Avaya will be soon out of bankruptcy according to its former CEO Kevin Kennedy.
Apparently this is all due to a Plan Support Agreement (PSA) with holders of more than 50 percent of its first lien – or highest priority – debt.
Kennedy said the new plan is the result of “extensive negotiations” among Avaya and members of its “Ad Hoc First Lien Group”.
The creditors have agreed to support Avaya’s amended plan – which includes wiping more than $3 billion from Avaya’s debts, and transferring pension plan obligations under the Avaya Pension Plan for Salaried Employees (APPSE) to the US Pension Benefit Guaranty Corporation (PBGC).
The amended plan also pledges to take steps to enable Avaya to emerge from the Chapter 11 process as a public company. It still needs to be cleared by the Court which is likely to happen on 23 August.
Along with the debt holder agreement, Avaya announced that Kennedy is stepping down from the CEO post to be replaced by chief operating officer Jim Chirico as of 1 October. Kennedy will also retire from the board of directors, but will remain an advisor to the firm.
Avaya’s bankruptcy process hit shedloads of resellers and distributors. Avnet was named the firm’s second biggest unsecured creditor, with Avaya owing the distribution giant $8.8 million in unsecured debt.
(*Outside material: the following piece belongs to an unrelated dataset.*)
Within ML-DFT (r2SCAN), Zr and Sb on each other's sites in Zr2SbN2 (P63/mmc) (charge: 0) is found to have an energy to exchange two nearby atoms of 5.15 eV.

S and Ti on each other's sites in TiS (Pnma) (charge: 0) was studied in ML-DFT (r2SCAN), where its energy to exchange two nearby atoms equals 7.44 eV.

Other large creditors include big reseller partners such as World Wide Technology which was owed $1.6 million and SHI
Avaya has also today filed its preliminary third quarter 2017 financial results, which expects revenues to fall nine percent year over year to around $802 million to $804 million, while EBITDA is forecast to come in at $202 million to $206 million down from $223 million reported in Q3 of 2016.